Friday, September 13, 2013
Idle Thoughts -- Tragedy
Oedipus Rex By Sophocles. Ancient Greek tragedy.
Oedipus, King of Thebes, has a problem. A horrible plague has struck his country. It becomes clear that the gods meting out justice because his country has committed some terrible sin, but no one knows what the sin is. Also, unknown to him, what has happened has been ordained by the gods. As a matter of his fate or as the Greeks might say, his moira. Moira was an act of the Fates. What they decided would happen to you IS what happened to you. There was no escape. Not even the gods could help.
Long before the play opens, Oedipus' father, Laius is the king of Thebes. He receives a prophecy that his son will kill him. So, when his son is born the attacks the baby by pinning its feet together. He then gives it to someone to take it out and kill it.
The baby is abandoned and left to die. But a shepherd finds the infant and adopts it. Later the boy learns that he has been condemned by the Fates to kill his father and marry his mother. Because he is a good person and loves his parents, he runs away from home to prevent this from happening. When he comes to Thebes he fights the king, kills him and marries the king's widow. Strange as it seems, the Greeks considered this an acceptable method of gaining a kingship, at least in plays.
You must remember that Oedipus did not know the man he was killing was his father or that the woman he was marrying was his mother. He thought he was the son of the shepherd who raised him. But ancient Greek morality was very rigid. It didn't matter that the whole thing was a mistake and wasn't Oedipus' fault. The fact is he killed his father and married his mother, so the gods were determined to punish the entire country for what he had done. After all, he was the king, so all his subjects must suffer for his sins. This is also reflected in the Bible, remember that Israel was punished because of the sins of King David.
When Oedipus finds out that all this has happened. He is horrified. He gouges out his own eyes and flees the country to wander the world alone and helpless.
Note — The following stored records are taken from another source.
Computed values

At the DFT-r2SCAN level, an O atom (neighbours Ga at 1.84 Å (which has 4 O), Zn at 1.99 Å (4 O), Zn at 2.04 Å (4 O); 1.84 Å from the defect) at an O vacancy holding one H (charge +1; as H on metal; the missing O was bonded to 1 In and 2 Zn; nearest metals Zn at 1.8 Å, In at 2.2 Å, Zn at 2.3 Å, In at 2.8 Å and Ga at 3.1 Å) in amorphous phase of InGaZnO4 (270 K/ps quench) (remark: not checked against measurements; a learned potential made the glass; includes a lasting rearrangement of the glass; without the cell's charged background, about 0.2 eV higher per unit of positive charge; with the core hole its sign may differ) shows an O 1s binding energy shift in the initial-state approximation, relative to the O mean in the pristine film of 0.14 eV and an O 1s binding energy shift without final-state effects, relative to the same atom in the absence of the defect of 0.65 eV.

According to DFT-r2SCAN, an O atom (bonded to 1 In and 2 Ga; 3.16 Å from the defect) at an O vacancy (charge 0; the missing O was bonded to 2 In and 2 Ga; nearest metals In at 2.0 Å, In at 2.0 Å, Ga at 2.1 Å, Ga at 2.5 Å and Ga at 3.1 Å) in amorphous oxide of In and Ga in the atomic ratio 1:5 (remark: not checked against measurements; a learned potential made the glass; with the core hole its sign may differ) has an O 1s binding energy shift in the initial-state approximation, relative to the O mean in the pristine film of -0.10 eV and an O 1s binding energy shift without final-state effects, relative to the same atom in the absence of the defect of 0.20 eV.

At the DFT-r2SCAN level, an O atom (bonded to 1 Ga and 3 Zn; 3.01 Å from the defect) at an O vacancy holding one H (charge +1; as H on metal; the missing O was bonded to 1 Ga and 3 Zn; nearest metals Zn at 1.7 Å, Zn at 1.8 Å, Zn at 2.6 Å, Ga at 3.2 Å and Ga at 3.2 Å) in amorphous oxide of Ga and Zn in the atomic ratio 1:1 (remark: not checked against measurements; a learned potential made the glass; includes a lasting rearrangement of the glass; without the cell's charged background, about 0.2 eV higher per unit of positive charge; with the core hole its sign may differ) shows an O 1s binding energy shift in the initial-state approximation, relative to the O mean in the pristine film of 0.36 eV and an O 1s binding energy shift without final-state effects, relative to the same atom in the absence of the defect of 0.28 eV.

According to DFT-r2SCAN, an O atom (bonded to 1 In, 1 Ga and 1 Zn; 2.99 Å from the defect) at interstitial H (charge +1; as a hydroxyl; nearest metals Ga at 2.3 Å, Zn at 2.4 Å, Ga at 2.5 Å, Ga at 2.9 Å and In at 3.3 Å) in amorphous mixed oxide of indium, gallium and zinc in the atomic proportions 2:1:2 (remark: not checked against measurements; a learned potential made the glass; includes a lasting rearrangement of the glass; without the cell's charged background, about 0.2 eV higher per unit of positive charge; with the core hole its sign may differ) has an O 1s binding energy shift in the initial-state approximation, relative to the O mean in the pristine film of -0.26 eV and an O 1s binding energy shift without final-state effects, relative to the same atom in the absence of the defect of -0.08 eV.

According to DFT-r2SCAN, an O atom (bonded to 3 In and 1 Zn; 3.87 Å from the defect) at an O vacancy (charge 0; the missing O was bonded to 3 In and 1 Ga; nearest metals In at 1.4 Å, Ga at 2.1 Å, In at 2.3 Å, In at 2.6 Å and Zn at 3.3 Å) in amorphous mixed oxide of indium, gallium and zinc in the atomic proportions 3:2:1 (remark: not checked against measurements; a learned potential made the glass; it may ionize in a larger cell; with the core hole its sign may differ) has an O 1s binding energy shift in the initial-state approximation, relative to the O mean in the pristine film of 0.05 eV and an O 1s binding energy shift without final-state effects, relative to the same atom in the absence of the defect of -0.41 eV.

His daughter decides to go along with him because of her devotion to her father. Of course, his daughter is also his sister because of the cruel trick the Fates played upon him.
Oedipus has been punished, so the gods are happy and the plague ends.
There are several morals in the story. Number one is that you cannot escape your fate. The matter what you do, you are doomed. The second moral is that if a king does something wrong the entire country must be punished for it even though everyone else is totally innocent. The final lesson is that if you do something wrong, even if you were forced to do so by the Fates and did so completely innocently, without intending any wrong, you're still guilty and deserve punishment.
None of those morals are commonly accepted today. Students of literature often refer to Greek tragedy versus Shakespearean tragedy. Greek tragedy is as described above. Shakespearean tragedy says the bad things happen to people because of their own choices and their own actions, not because of blind fate. Even though Shakespeare referred to Romeo and Juliet as starcrossed lovers, suggesting that fate and astrology caused all their problems, it's clear from the play that if they had made better decisions, things would've gone better for them.
And that may be the common ground between the two different opinions. Yes, fate may set things up in a way that makes life difficult for you and beyond your control; nevertheless you still can make decisions which can increase or reduce the impact of those matters which are outside of your control. In other words, yes they can make things good or bad for you but you still have the ability to make things either better or worse based on your own choices. You don't have complete control, but you do have some control. That means were responsible for using that control carefully and making wise, thoughtful decisions. (Unless you're Greek. Then you are judged by how nobly or basely you face your fate. Cowards whine about it, heroes struggle bravely against it. But even that allows for some free will in how you react.